Stumping at churches across the city yesterday, New York City Schools Chancellor Dennis Walcott announced a $13 million initiative to add more slots to the city’s after school programs. 4,000 seats will be added to after-school care and tutoring for elementary and middle school students.
“The expansion of after school program seats fulfills a critical need for hard-working families who may struggle to afford childcare, and offers more of our students high-quality after-school programming that will help them to thrive, said Schools Chancellor Dennis M. Walcott in a statement.
Erin Hughes, Press Secretary to Chancellor Walcott, says the exact distribution of the slots across the five boroughs has yet to be determined, citing capacity concerns.
“We do not have the number of additional seats per borough yet because the Department of Youth and Community Development will first engage with Community Based Organizations to determine who has capacity to serve more students,” she tells Runnin’ Scared.

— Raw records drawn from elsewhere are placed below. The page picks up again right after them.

{"compound": "BCl3 adsorbed on bare AlN(10-10)", "system": "coverage 1.08 per nm², reacted: split into BCl2 (on Al and N) and Cl (on Al), 1 B-Cl bond opened", "method": "r2SCAN+rVV10", "remark": "not checked against measurements; other products may be lower", "energy of reactive adsorption from the gas phase, negative for exothermic adsorption [eV]": -3.95}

Zr2TiGe2 [P4/mbm] / PBEsol / elastic constant C33: 213.1 GPa / elastic constant C44: 115.6 GPa / Poisson's ratio (Hill average): 0.237 / longitudinal speed of sound in a polycrystal: 6.092 km/s / transverse speed of sound in a polycrystal: 3.578 km/s / elastic Debye temperature: 450.8 K
monoclinic Ag2Ga2STe3 [C2] / r2SCAN / bulk modulus: 50 GPa
rhombohedral La2Zr3Zn2(11-20) surface [R3m], film thickness 10.2 Å / r2SCAN / density of states within about 0.2 eV of the Fermi level: 1.073 states/eV per atom
monoclinic zirconium trisulphide (ZrS3) [P21/m], Mn_S (site 1 of 3), substituted fraction x = 1/24 / rVV10 (remark: doubtful: the moment doesn't fit the electron count, so bands are partly filled on this k-mesh) / calculated gap between filled and empty levels: 0.000 eV
cubic barium silicide, La_Ba, substituted fraction x = 1/8 / PET-MAD-S 1.6 (machine-learned potential) / substitution energy: -0.10 eV
trigonal Ni3Cu2Al(0001) surface [P-3m1], film thickness 6.2 Å / EAM (force field) / surface energy: 1.52 J/m2
rhombohedral Mg2Fe3P [R-3m], In_Mg, In doping level: 25% / PBEsol+DMFT (remark: not the ground state) / largest lasting moment of a d shell in the paramagnet: 1.235 μB / largest instantaneous moment of a d shell: 2.022 μB
triclinic Sc3In7 [P-1] / r2SCAN+SOC / density of states within about 0.4 eV of the Fermi level: 0.492 states/eV per atom
rhombohedral BeCd4SSe4 [R3m] / PET-OMAD-S+D3(BJ) (machine-learned potential) / bulk modulus: 60 GPa
orthorhombic LaFe2PN [Cmcm] / MACE-MPA-0 (machine-learned potential) / volume: 13.3 Å³/atom
TiWPt2Si4 [P4/mmm], Nb substituting for Ti, 1 in 4 / PBEsol / substitution energy: 0.40 eV
tetragonal Mg5Pt3(101) surface [I4/mcm], film thickness 11.7 Å / PBEsol (remark: doubtful) / density of states within about 0.2 eV of the Fermi level: 0.436 states/eV per atom
C49 titanium disilicide [Cmcm], V_Si^0 (8-fold site), supercell size: 30 atoms, chemical potential limit: Ti-rich / LDA (remark: doubtful: it includes the strain energy of another functional's geometry) / formation energy: 0.72 eV
triclinic H4CdCN2OCl2 [P-1], Te_Cl (2-fold site), substituted fraction x = 1/8 / r2SCAN+rVV10 / substitution energy: 3.22 eV
B2 NiMn, W_Mn, W doping level: 12.5% / PBEsol+DMFT / largest lasting moment of a d shell in the paramagnet: 3.740 μB / largest instantaneous moment of a d shell: 3.855 μB
YRh4Ge2 [P42/mnm], Ru substituting for Rh, 1 in 16 / PBEsol / substitution energy: 0.59 eV
orthorhombic Ir5Pt(100) surface [Cmmm], film thickness 5.8 Å / PBEsol / surface energy: 3.09 J/m2
rhombohedral Mg2SeTe(11-20) surface [R-3m], film thickness 10.0 Å / MS2 (remark: doubtful: it includes the strain energy of another functional's geometry) / surface energy: 0.66 J/m2
paramontroseite vanadium(IV) oxide / r2SCAN+D3(BJ)-ATM / density of states within about 0.4 eV of the Fermi level: 0.405 states/eV per atom / spin polarisation near the Fermi level: 99.91 % / largest spin moment on one atom: 0.913 μB
monoclinic Mg2HgZnSe2S2 [C2] / SCAN+rVV10 / formation energy: -1.03 eV/atom
tetragonal iron disilicide (FeSi2) [P4/mmm], Bi_Si, substituted fraction x = 1/16 / r2SCAN / density of states within about 0.4 eV of the Fermi level: 0.267 states/eV per atom / spin polarisation near the Fermi level: 21.64 % / net spin moment of the cell: 3.174 μB / largest spin moment on one atom: 1.058 μB
Rh3Ga [Pmmn] / r2SCAN+SOC / density of states within about 0.2 eV of the Fermi level: 0.838 states/eV per atom
rhombohedral Ti2WMoC4(11-20) surface [R3m], film thickness 7.6 Å / r2SCAN / work function: 3.96 eV
cubic ZrMnRh2 [Fm-3m] / HSE06 / calculated band gap: 0.00 eV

First-principles data

triclinic BaAlSi5O2N7 in P1 | r²SCAN | Kurtz–Perry effective second-harmonic generation coefficient dKP 1.90 pm/V | largest nonlinear optical coefficient d with fundamental and second harmonic polarised in the same direction 3.11 pm/V | Miller's rule coefficient Δ 0.090 pm/V
BeGeSb2 in I-42d | r2SCAN+rVV10 | average on-site harmonic force constant for beryllium 116 N/m | average on-site harmonic force constant for germanium 164 N/m | average on-site harmonic force constant for antimony 156 N/m
monoclinic Ti3O3N2 in Cm | r²SCAN | average on-site harmonic force constant for titanium 304 N/m | average on-site harmonic force constant for oxygen 212 N/m | average on-site harmonic force constant for nitrogen 269 N/m
CdZnSi2P4 in I-4, at 300 K | r²SCAN | cubic anharmonic force as a percentage of the harmonic force at classical thermal displacements 16 | percentage of the inverse lifetime of heat-carrying phonons due to four-phonon collisions 7 | wave-like tunneling share of κL in percent 1
trigonal Ge2As2Te5 in P-3m1, p-type conduction | r2SCAN+SOC (remark: The undoped crystal's own electrons and holes change the coefficient by 10 μV/K or more up to 10¹⁸ per cm³ at 300 K, up to 10¹⁹ at 600 K and up to 10²⁰ at 900 K, and the second set's often at heavier doping and lower temperature too. Those values hang on the gap, and on giving electrons and holes the same relaxation time. r2SCAN usually makes a gap too narrow. HSE06 gives these bands a gap of 0.37 eV) | thermopower at 600 K for a doping level of 1e+18 cm⁻³ 47 uV/K | thermopower at 600 K for a doping level of 1e+19 cm⁻³ 176 uV/K | thermopower at 600 K for a doping level of 1e+20 cm⁻³ 228 uV/K | thermopower at 600 K for a doping level of 1e+21 cm⁻³ 73 uV/K
tetragonal InSnMoO6 in P4_2nm | r2SCAN+U and HSE06 | optical dielectric constant 5.00 | ionic dielectric constant 23.0 | refr. index 2.24 | optical birefringence 0.139 | below-bandgap Fresnel reflectance 0.146 | electronic part of the polarisability (αel) 14.8 Å³ per formula unit
triclinic K2Co(H2P2O7)2·2H2O in P-1 | r2SCAN+U | heat capacity per unit mass at constant volume and 298 K 0.809 J/(g K)
tetragonal Hf4AlAs in I422 | r²SCAN | a-axis plasma energy 2.5 eV | ħω_p,c 3.5 eV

As it stands, after school programs–known by the catch-all term Out-of-School Time–are housed not just in schools and community centers, but in churches, public housing, and public park facilities.OST offers students after-school instruction in science, math, and technology, as well as provides snacks and recreational outlets for kids.
The program has been around since 2005, reaching its peak enrollment of 87,000 children in 2008. Due to budget cuts, the program was downsized, and even with the added 4,000 seats OST enrollees will only number 56,000 in the 2013-2014 academic year, a 35 percent decrease across five years.